A new snow depth analysis over the Northern Hemisphere using optimal interpolation has been developed at NOAA and integrated into a new version of the Interactive Multi-Sensor Snow and Ice Mapping (IMS) System. The IMS snow cover and the new snow depth analysis are important applications for National Centers for Environmental Prediction (NCEP)'s Numerical Weather Prediction (NWP) models. The snow depth analysis is computed on the IMS's 4-km grid covering the Northern Hemisphere at its snow cover-classified grid points. It blends snow depth from various sources including the AMSRE2 and the Microwave Integrated Retrieval System (MiRS), in-situ surface reports and analyst subjective determinations by their relative errors to generate an optimal 4-km snow depth analysis.

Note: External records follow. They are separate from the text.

Values estimated by a neural network for possibly hypothetical materials (not first-principles results):

When CrAsO₄ (Cmmm, #65) is calculated with ML-r2SCAN+U, with HSE06's ε∞, the static permittivity is 11.8.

compound & space group & theory & m$_{h}$* [mₑ] \\
\hline
Mg$_{3}$SrSiN$_{4}$ & I4$_{1}$/a & ML-r²SCAN & 3.06 \\
Sn$_{3}$Ge$_{19}$Si$_{4}$ & C2 & ML-r²SCAN & 0.266 \\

Predictions of a model fitted to DFT for possibly hypothetical materials

## CsBa2SnSe4Cl in I4/mcm
ML-r2SCAN+rVV10 results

The methodology used marks scientific progress compared to existing approaches and is innovative in several key aspects. Estimates of snow depth and the associated confidence values derived interactively from the IMS analyst are integrated into the objective analysis. Additionally, snow depth climatology (in the form of snow depth-elevation equations) is also ingested into the objective analysis as pseudo-observations to improve analysis over data sparse high-elevation areas; and finally, microwave-derived snow depth is downscaled at 4-km over high-elevation terrain using the climatologically derived snow depth-elevation relationships.